Virginia rejects bill to make schools warn parents of 'explicit' books
Source: The Guardian
Virginia rejects bill to make schools warn parents of 'explicit' books
States board of education throws out controversial legislation that
would have required warnings to be issued of sexual content in texts
such as Romeo and Juliet
Danuta Kean
Monday 30 January 2017 15.48 GMT
An attempt to give parents a veto over the teaching of books deemed to contain sexually explicit content has been thrown out by Virginia state education authorities, marking the end of a controversial bill that would have enabled parents to ban children from studying classics such as Toni Morrisons Beloved, The Diary of Anne Frank and Romeo and Juliet if they deemed their content sexual.
Members of the Virginia board of education rejected the proposal, saying defining sexually explicit content was not a matter for the board.
We are addressing this by saying we are not going to address the sexually explicit issue in the classroom and we are going to rely on local policy to deal with those issues, board member Daniel Gecker told the Richmond Times.

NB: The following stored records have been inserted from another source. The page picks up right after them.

Crystal	Space group	System	Theory	Remark	Result	expt.
CuPd4O5	Ama2	-	r2SCAN+U	-	ρ_calc 7.78 g/cm^3; E_hull (compound itself excluded from the hull) 4 meV per atom	-
Zn4SiAs4	P-43m, no. 215	-	DFT-HSE06	-	ρ_calc 5.22 g/cm^3; E_hull (compound itself excluded from the hull) 197 meV per atom	-
K5V10O27F	Pm, no. 6	-	DFT-r2SCAN	-	V/N 15.4 Å^3/atom	-
Zn3AlPS3	R3m, no. 160	-	DFT-r2SCAN	-	ρ_calc 3.67 g/cm^3; cohesive energy Ec 3.43 eV per atom	-
Li5Pd4Pt	P4/m, no. 83	-	Ziman's formula (on r2SCAN's electron-phonon coupling, with PBEsol's spin-orbit correction)	-	phonon-limited TCR at room temperature (r2SCAN, including any SOC correction) 0.365 % per K	-
LaGa2	P6/mmm, no. 191	-	DFT-r2SCAN	-	ρ_calc 6.45 g/cm^3; E_hull (compound itself excluded from the hull) -74 meV per atom; cohesive energy Ec 4.02 eV per atom; DOS at EF 0.45 per eV per atom	-
K3AgMo4O12	Im-3m, no. 229	-	DFT-r2SCAN	-	magnetic moment 0.00 μ_B/atom	-
Pt2Cu	P6_3/mmc, no. 194	-	DFT-r2SCAN	-	ρ_calc 17.67 g/cm^3; E_hull (compound itself excluded from the hull) 39 meV per atom; cohesive energy Ec 5.20 eV per atom; DOS at EF 0.83 per eV per atom	-
MgCdI4	I-4	(101) surface	DFT-r2SCAN	-	surface formation energy 0.18 J m⁻²	-
FeNiPtCu	Pmmm	(001) surface	DFT-r2SCAN	-	surface formation energy 2.12 J m⁻²	-
Ag3TaTe4	P-43m, no. 215	temperature: 300	Boltzmann equation in r2SCAN+rVV10	-	direction-averaged lattice contribution to the thermal conductivity at room temperature from Boltzmann transport theory at the r2SCAN level 2.17 W m⁻¹ K⁻¹; lattice thermal conductivity along the least conductive direction at room temperature (BTE, r2SCAN) 2.17 W m⁻¹ K⁻¹; r2SCAN Boltzmann-transport lattice thermal conductivity anisotropy (highest/lowest direction) at room temperature 1.00; average phonon broadening relative to mode frequency at room temperature from the BTE with the r2SCAN functional 2.10 %; wave-like tunneling fraction of the lattice thermal conductivity at room temperature from the Boltzmann transport equation with r2SCAN 2.00 %	-
YAlTeO6	P-31c, no. 163	-	DFT-r2SCAN	-	shear modulus μ 86 GPa; Young modulus 220 GPa	-
TmFe4Si2	Pnnm, no. 58	-	DFT-r2SCAN	-	ρ_calc 7.64 g/cm^3; E_hull (compound itself excluded from the hull) 12 meV per atom; DOS at EF 0.41 per eV per atom	-
chalcopyrite MgSnAs2	I-42d, no. 122	-	r2SCAN+rVV10	-	shear modulus μ 25 GPa; Young modulus 64 GPa	-
ζ-Fe2N-type divanadium carbide	-	spin-orbit: if heavy	DFT-r2SCAN	-	line resistivity at 8 nm linewidth and 300 K (square cross-section, r2SCAN with any spin-orbit coupling correction) 60.6 μΩ·cm	-
MgIn3GeP5	C222_1, no. 20	bands: hse06, direction: fastest, kelvin: 300, field: 100, length: 50	ensemble Monte Carlo (on r2SCAN's valleys corrected by HSE06)	-	peak electron drift velocity 1.55 10⁷ cm/s; applied field needed to bring electrons to 90% of their highest drift velocity 9.5 kV/cm; field E_peak of maximum electron drift velocity 14 kV/cm; drop in electron drift velocity from its peak to its value at twice the peak field 32 %; electron drift velocity vd at E = 100 kV/cm 0.75 10⁷ cm/s; ensemble-averaged electron energy at a field strength of 100 kV/cm 0.356 eV	-
Cu2VTe2	I-42d, no. 122	-	HSE06+D3	-	formation energy from the elements -0.34 eV per atom	-
Po3Se4	R-3m, no. 166	-	r2SCAN+rVV10, from the Fermi surface	-	mean plasma energy ħω_p 6.75 eV	-
HgZn2Be7Te10	C2	-	Boltzmann equation in r2SCAN+rVV10	-	wave-like tunneling fraction of the lattice thermal conductivity at room temperature from the Boltzmann transport equation with r2SCAN 2.74 %; κ_lat anisotropy (most conductive over least conductive direction) at room temperature in r2SCAN with a dispersion correction 1.7; vdW-corrected r2SCAN phonon thermal conductivity κph in the direction of poorest heat conduction at room temperature 3.88 W m⁻¹ K⁻¹; direction-averaged lattice contribution to the thermal conductivity at room temperature from Boltzmann transport theory at the r2SCAN level 5.47 W m⁻¹ K⁻¹	-
2H-CuAlO2	P63/mmc	temperature: 300	DFT-r2SCAN	-	lattice contribution to the c-axis thermal conductivity at room temperature from Boltzmann transport theory at the r2SCAN level 81.16 W m⁻¹ K⁻¹	CuAlO2 (delafossite, R-3m): thermal conductivity = 3.5 W/(m K) (298 K, bulk material)
CaLaO2(O2)	Cm, no. 8	-	DFT-HSE06	-	theoretical bandgap 1.68 eV	-
chromium monoboride (CrB)	Cmcm, no. 63	-	DFT-r2SCAN	-	magnetic moment 0.00 μ_B/atom	-
Cs2NaGaOS2	P21/c	(320) surface	DFT-r2SCAN	perhaps lowered by a distortion	surface formation energy 0.28 J m⁻²	-
MgSn2Sb3	P-3m1, no. 164	-	DFT-r2SCAN	-	K0 54 GPa	-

The board said that while it acknowledged parents had a right to know what children were taught, titles content would not be flagged to them.
The decision marked the end of a three-year campaign by parent Laura Murphy, who complained that her son had been assigned Morrisons Beloved to read in class. Attempts to get a bill through the state senate were stopped last April by governor Terry McAuliffe. Critics of the proposal said content warnings would reduce great works of literature to little more than their so-called salacious content.